§ Problem
Give a count of the lines below that have the string "stress" in them, with no other words.

○ ○ ○ ○ ○

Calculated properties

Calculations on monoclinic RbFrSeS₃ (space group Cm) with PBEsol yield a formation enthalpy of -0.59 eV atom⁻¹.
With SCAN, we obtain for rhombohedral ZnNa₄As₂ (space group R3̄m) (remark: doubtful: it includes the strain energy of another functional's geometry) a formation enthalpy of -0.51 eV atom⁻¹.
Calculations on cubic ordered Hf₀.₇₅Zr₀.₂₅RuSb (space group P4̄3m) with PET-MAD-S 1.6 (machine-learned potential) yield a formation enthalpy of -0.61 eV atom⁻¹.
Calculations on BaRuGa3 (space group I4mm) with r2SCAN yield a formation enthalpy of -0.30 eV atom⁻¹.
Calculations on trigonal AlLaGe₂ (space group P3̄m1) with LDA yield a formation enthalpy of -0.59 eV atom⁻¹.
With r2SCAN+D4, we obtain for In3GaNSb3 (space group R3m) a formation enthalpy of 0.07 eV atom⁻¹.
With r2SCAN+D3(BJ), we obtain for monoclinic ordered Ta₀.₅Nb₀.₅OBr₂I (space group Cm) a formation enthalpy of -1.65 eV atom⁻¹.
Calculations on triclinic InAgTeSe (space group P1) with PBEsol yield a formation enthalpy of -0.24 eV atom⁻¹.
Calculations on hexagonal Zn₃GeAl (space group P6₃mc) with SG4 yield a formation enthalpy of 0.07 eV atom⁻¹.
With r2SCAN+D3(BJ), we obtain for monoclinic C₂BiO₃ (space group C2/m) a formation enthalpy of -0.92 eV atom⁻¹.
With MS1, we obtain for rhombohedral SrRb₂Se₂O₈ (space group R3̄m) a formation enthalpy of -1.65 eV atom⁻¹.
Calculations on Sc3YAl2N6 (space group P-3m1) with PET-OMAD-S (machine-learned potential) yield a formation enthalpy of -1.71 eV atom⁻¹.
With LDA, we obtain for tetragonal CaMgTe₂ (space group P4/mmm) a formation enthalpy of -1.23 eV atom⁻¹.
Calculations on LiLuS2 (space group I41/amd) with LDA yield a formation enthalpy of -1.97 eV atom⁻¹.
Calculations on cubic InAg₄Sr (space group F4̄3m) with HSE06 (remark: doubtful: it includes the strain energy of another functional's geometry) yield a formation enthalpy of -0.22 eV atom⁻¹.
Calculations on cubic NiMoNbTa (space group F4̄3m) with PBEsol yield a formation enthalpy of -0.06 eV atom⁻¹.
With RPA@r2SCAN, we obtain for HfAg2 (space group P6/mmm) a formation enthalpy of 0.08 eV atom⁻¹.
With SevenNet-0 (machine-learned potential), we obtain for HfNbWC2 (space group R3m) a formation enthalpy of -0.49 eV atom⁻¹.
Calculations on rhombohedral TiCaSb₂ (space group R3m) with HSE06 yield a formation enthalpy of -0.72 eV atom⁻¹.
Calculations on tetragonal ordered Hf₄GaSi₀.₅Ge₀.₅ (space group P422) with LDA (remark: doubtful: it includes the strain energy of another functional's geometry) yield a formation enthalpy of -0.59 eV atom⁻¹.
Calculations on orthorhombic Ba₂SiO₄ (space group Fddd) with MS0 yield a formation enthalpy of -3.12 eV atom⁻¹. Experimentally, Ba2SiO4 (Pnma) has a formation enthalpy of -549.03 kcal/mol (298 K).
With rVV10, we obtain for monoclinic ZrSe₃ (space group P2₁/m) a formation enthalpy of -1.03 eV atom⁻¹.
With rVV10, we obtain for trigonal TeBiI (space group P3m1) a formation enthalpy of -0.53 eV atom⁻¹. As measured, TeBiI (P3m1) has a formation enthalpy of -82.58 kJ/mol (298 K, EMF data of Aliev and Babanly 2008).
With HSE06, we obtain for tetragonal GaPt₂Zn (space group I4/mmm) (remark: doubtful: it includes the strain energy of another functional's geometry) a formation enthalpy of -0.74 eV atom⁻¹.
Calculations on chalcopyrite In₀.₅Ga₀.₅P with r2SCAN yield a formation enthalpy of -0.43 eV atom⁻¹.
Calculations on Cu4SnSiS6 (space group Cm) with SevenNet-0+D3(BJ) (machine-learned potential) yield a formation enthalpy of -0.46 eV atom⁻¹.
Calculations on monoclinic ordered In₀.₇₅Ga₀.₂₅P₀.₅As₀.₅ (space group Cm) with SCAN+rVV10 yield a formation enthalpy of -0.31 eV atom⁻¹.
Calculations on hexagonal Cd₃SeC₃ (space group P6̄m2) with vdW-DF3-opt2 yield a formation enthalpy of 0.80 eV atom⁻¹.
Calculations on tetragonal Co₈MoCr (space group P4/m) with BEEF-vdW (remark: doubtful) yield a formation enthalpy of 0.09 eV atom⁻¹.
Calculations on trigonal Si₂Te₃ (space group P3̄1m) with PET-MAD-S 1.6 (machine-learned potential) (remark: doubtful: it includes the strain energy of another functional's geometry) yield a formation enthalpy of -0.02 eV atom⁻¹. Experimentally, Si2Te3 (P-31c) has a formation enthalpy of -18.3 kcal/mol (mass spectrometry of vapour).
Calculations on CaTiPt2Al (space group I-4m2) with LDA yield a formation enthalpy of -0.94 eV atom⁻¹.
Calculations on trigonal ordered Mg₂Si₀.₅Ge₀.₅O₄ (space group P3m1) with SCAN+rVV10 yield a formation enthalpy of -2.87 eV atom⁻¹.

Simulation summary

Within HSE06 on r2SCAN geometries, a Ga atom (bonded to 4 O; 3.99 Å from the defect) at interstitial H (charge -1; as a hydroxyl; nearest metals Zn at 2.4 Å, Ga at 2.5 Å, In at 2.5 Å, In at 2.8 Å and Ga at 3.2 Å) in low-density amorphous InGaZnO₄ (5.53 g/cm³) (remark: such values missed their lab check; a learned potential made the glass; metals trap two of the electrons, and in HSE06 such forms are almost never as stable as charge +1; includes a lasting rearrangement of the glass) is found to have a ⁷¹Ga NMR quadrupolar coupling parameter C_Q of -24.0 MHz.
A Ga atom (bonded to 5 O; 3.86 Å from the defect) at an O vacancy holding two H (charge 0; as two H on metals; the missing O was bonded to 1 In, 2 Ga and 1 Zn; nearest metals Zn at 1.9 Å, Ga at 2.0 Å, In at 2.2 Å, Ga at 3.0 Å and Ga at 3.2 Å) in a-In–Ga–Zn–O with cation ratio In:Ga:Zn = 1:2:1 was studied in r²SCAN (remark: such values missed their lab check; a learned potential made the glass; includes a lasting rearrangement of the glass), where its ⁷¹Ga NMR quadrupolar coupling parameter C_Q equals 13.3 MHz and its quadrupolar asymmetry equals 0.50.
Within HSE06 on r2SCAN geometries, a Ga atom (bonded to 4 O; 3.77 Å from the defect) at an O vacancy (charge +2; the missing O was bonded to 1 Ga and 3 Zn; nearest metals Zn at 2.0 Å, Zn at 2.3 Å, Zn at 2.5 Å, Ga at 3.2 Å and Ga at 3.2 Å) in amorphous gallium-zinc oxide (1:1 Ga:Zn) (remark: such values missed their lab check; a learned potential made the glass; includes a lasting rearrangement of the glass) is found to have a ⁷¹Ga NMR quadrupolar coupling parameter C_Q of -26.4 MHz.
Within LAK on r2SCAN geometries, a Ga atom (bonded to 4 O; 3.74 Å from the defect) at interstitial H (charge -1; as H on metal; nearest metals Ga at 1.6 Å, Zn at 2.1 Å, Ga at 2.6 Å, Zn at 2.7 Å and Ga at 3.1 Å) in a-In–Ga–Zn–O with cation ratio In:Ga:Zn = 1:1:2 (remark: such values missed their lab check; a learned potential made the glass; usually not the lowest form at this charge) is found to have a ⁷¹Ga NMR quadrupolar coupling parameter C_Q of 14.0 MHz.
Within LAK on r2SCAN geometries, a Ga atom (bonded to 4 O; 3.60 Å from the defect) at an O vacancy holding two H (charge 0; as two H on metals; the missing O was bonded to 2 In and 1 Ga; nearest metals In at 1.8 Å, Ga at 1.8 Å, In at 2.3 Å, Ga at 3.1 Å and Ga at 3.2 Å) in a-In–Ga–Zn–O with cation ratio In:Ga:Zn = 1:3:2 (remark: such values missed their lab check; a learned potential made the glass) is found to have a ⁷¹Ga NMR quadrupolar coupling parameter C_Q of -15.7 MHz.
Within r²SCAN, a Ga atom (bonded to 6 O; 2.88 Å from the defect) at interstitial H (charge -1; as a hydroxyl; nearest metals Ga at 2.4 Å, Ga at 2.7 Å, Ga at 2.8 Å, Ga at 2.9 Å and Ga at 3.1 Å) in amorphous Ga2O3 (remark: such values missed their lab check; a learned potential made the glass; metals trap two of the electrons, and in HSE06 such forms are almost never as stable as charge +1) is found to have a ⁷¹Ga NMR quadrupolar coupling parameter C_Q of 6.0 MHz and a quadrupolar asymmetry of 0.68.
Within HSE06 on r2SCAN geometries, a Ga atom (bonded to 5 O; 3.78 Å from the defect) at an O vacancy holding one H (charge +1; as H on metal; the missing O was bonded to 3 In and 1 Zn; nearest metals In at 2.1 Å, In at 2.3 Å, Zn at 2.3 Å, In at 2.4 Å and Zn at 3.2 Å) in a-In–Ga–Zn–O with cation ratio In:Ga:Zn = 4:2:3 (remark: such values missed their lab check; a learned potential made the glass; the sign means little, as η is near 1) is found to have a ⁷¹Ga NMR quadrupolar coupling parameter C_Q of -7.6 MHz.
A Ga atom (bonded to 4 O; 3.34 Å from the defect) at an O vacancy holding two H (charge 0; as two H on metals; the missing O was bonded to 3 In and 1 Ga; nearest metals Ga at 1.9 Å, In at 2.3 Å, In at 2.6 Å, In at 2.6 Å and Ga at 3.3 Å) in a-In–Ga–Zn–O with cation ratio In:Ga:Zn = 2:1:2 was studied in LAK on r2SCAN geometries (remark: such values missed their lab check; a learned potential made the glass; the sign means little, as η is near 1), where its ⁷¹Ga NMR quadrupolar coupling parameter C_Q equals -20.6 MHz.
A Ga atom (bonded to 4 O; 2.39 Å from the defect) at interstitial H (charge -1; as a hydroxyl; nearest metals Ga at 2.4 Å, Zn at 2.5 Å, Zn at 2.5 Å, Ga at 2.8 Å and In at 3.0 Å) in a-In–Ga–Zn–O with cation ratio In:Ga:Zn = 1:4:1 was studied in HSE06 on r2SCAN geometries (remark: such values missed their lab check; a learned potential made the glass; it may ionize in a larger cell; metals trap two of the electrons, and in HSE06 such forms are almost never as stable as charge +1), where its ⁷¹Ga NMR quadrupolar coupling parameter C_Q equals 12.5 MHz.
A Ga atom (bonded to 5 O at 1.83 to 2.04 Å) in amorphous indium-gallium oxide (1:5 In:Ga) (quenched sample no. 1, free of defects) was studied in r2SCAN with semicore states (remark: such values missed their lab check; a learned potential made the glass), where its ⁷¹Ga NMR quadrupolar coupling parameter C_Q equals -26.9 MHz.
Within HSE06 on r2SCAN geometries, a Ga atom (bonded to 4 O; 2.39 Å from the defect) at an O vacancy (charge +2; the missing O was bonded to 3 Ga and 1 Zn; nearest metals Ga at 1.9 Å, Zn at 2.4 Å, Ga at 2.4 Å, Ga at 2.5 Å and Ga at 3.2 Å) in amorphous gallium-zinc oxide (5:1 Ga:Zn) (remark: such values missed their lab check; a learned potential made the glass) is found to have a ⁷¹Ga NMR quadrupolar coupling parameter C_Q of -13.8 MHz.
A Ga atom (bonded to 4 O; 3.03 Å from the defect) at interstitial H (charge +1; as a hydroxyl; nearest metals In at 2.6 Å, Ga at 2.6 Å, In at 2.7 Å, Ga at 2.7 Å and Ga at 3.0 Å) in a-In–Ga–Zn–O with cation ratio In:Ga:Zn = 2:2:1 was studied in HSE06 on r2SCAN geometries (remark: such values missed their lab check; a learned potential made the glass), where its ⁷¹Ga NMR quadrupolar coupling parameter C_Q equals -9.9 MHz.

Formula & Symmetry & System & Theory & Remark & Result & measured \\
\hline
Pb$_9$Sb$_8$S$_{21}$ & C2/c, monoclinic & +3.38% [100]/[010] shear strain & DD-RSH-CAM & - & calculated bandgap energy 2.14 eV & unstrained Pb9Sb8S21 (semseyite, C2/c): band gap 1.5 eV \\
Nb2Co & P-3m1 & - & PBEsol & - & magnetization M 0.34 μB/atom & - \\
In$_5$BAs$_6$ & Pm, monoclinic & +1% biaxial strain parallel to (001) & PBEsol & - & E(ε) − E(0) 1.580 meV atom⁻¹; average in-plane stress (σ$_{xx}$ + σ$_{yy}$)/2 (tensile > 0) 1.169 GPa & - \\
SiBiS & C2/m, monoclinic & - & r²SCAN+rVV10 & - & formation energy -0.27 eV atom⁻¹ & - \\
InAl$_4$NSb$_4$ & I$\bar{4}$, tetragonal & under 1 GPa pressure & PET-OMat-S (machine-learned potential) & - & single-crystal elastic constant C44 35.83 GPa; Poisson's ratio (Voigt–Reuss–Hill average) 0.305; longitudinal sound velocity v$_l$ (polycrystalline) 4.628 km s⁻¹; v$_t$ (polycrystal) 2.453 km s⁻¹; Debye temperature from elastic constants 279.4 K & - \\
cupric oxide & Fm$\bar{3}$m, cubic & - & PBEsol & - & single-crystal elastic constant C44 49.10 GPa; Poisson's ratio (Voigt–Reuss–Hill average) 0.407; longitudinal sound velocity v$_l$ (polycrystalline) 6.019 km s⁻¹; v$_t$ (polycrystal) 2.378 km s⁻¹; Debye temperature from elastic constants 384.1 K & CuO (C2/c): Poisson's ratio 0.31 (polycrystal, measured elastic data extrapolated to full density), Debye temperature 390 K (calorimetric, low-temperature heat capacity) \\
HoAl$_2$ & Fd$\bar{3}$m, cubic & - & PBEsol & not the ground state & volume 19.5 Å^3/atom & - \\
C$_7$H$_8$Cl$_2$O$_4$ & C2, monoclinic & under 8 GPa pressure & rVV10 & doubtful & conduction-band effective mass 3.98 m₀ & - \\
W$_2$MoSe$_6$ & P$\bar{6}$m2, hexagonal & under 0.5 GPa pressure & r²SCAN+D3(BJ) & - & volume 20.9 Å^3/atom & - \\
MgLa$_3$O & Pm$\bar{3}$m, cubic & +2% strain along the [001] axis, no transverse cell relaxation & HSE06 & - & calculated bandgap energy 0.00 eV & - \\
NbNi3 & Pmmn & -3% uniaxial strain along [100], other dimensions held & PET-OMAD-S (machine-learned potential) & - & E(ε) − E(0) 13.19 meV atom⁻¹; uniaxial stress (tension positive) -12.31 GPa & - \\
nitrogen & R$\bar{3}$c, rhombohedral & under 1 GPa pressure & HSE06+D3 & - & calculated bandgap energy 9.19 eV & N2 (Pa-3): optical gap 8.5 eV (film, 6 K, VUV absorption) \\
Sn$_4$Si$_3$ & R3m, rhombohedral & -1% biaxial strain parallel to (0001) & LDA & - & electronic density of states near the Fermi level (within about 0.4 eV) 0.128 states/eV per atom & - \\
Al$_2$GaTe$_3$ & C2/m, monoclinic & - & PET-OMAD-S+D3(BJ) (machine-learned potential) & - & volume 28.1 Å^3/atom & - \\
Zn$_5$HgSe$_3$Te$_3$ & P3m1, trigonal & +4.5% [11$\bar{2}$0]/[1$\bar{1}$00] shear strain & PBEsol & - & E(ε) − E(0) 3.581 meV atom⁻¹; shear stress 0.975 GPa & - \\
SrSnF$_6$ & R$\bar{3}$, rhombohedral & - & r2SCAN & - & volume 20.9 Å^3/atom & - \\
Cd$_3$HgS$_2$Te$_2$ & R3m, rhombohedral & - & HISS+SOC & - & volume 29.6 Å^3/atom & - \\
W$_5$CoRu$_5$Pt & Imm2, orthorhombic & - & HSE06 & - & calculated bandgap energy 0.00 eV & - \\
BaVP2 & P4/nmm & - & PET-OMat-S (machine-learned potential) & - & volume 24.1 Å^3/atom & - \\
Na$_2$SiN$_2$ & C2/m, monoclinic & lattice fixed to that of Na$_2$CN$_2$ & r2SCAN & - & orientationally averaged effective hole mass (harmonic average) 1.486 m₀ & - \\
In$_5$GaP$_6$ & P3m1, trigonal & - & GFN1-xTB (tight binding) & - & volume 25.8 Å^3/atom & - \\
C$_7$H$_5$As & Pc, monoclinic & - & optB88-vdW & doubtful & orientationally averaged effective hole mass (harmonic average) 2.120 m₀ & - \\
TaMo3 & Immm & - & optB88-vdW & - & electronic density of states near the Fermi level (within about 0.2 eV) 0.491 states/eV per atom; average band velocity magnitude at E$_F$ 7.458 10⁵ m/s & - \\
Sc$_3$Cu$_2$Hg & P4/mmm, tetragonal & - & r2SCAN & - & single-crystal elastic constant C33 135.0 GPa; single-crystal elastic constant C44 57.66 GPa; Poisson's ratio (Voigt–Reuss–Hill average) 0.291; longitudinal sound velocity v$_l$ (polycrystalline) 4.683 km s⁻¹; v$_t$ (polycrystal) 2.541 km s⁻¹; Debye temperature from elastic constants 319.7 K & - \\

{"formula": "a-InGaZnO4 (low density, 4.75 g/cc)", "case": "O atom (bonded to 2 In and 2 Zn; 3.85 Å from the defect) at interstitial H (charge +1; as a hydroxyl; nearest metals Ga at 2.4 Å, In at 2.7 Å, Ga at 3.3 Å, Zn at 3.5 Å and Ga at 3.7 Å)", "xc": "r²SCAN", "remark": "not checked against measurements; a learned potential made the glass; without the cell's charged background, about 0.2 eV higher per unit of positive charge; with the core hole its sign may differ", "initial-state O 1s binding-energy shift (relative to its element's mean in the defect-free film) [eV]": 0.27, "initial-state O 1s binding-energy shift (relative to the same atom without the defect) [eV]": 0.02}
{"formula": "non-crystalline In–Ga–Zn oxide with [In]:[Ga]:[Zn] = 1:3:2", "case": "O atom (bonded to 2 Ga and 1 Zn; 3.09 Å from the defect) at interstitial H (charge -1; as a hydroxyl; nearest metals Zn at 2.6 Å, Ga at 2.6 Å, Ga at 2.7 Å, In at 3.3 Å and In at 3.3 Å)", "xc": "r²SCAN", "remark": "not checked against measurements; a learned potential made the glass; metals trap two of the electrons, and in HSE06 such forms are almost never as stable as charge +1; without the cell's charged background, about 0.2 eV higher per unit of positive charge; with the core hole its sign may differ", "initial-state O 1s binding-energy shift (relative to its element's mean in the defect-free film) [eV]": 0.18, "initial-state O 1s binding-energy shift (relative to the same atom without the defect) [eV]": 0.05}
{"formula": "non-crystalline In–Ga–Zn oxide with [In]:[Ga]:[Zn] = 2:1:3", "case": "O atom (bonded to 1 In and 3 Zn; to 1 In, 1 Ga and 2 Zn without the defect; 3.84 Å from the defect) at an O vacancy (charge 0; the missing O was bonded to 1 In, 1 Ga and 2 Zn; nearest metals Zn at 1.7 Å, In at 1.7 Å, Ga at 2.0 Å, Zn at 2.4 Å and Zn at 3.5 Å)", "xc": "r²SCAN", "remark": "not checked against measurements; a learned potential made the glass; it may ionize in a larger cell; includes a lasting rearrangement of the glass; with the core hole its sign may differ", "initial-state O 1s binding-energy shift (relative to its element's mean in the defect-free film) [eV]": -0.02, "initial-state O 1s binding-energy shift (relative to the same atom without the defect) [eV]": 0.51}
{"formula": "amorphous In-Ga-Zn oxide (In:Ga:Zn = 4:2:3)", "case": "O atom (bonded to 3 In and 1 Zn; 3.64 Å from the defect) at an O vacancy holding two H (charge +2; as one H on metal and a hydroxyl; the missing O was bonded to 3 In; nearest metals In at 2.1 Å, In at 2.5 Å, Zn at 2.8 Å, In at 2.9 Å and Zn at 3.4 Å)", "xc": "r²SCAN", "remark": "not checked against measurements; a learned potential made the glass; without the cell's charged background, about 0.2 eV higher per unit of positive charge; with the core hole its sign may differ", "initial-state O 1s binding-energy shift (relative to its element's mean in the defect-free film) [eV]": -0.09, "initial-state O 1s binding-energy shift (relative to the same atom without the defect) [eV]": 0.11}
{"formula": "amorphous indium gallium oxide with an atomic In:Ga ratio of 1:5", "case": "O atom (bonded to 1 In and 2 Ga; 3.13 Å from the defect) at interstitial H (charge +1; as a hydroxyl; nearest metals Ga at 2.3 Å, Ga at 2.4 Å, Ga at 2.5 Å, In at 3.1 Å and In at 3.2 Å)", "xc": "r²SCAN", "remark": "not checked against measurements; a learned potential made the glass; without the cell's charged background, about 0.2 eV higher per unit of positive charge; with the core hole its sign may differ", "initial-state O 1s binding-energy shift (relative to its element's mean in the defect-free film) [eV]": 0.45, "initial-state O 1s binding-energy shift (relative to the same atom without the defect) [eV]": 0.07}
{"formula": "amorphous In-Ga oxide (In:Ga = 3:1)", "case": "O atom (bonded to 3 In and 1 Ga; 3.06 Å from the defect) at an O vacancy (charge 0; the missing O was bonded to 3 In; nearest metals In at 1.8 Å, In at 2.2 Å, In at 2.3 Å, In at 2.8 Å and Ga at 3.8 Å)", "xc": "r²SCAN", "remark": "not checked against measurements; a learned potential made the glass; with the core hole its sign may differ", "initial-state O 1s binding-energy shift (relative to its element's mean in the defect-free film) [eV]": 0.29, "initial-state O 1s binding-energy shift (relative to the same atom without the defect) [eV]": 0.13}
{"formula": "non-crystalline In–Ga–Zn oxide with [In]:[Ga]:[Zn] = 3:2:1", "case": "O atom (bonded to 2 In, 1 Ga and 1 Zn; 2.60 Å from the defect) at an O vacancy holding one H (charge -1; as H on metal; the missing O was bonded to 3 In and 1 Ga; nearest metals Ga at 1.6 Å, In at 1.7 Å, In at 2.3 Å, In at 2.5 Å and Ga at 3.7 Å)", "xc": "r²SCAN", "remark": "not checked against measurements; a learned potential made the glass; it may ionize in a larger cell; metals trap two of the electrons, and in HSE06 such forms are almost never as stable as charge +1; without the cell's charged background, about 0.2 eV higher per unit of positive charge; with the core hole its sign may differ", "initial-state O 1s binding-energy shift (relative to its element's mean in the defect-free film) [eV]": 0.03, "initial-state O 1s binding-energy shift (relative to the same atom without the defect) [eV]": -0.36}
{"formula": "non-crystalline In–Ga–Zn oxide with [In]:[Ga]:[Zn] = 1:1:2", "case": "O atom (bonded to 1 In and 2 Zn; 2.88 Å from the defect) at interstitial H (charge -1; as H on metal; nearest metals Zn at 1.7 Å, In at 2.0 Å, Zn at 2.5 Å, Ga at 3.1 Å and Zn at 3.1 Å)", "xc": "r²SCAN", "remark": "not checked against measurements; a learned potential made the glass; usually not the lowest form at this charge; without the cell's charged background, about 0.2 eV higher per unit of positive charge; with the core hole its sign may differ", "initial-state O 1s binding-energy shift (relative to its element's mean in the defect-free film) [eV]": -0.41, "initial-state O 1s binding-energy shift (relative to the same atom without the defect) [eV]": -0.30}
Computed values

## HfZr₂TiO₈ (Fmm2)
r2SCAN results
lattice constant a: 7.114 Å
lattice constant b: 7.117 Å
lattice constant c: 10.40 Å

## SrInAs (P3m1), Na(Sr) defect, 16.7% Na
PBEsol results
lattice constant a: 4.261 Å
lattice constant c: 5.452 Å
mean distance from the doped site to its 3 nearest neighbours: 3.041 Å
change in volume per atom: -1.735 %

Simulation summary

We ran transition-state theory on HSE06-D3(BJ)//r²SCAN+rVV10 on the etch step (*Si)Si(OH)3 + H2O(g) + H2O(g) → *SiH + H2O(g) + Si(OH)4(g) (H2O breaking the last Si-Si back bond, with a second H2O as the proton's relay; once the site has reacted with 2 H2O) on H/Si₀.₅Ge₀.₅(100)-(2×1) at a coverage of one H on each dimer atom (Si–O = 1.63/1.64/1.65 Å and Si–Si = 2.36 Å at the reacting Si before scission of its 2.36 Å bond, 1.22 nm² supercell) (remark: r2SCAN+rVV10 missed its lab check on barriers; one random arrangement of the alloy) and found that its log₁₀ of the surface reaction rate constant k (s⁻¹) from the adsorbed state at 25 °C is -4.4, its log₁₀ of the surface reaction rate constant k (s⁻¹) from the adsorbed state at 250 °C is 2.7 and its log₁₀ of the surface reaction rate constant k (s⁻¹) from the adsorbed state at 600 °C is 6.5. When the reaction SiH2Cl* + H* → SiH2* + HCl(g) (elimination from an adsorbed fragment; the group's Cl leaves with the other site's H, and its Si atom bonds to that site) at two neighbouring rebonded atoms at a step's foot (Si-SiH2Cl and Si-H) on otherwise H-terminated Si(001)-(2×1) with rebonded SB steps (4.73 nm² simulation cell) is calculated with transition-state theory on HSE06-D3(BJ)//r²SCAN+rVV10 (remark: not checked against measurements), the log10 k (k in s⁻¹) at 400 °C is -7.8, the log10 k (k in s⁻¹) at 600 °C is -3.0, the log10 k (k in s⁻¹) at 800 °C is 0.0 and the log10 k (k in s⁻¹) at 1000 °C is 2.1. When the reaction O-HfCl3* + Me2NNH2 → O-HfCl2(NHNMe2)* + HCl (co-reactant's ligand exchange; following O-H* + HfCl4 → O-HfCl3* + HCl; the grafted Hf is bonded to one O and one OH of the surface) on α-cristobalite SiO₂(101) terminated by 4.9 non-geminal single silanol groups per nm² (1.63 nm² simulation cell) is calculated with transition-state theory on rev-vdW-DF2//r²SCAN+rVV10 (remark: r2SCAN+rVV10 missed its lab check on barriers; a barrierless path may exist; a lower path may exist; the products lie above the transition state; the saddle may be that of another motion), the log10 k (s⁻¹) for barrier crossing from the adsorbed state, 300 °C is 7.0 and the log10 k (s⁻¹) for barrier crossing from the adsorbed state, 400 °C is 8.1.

○ ○ ○ ○ ○

§ Output below
3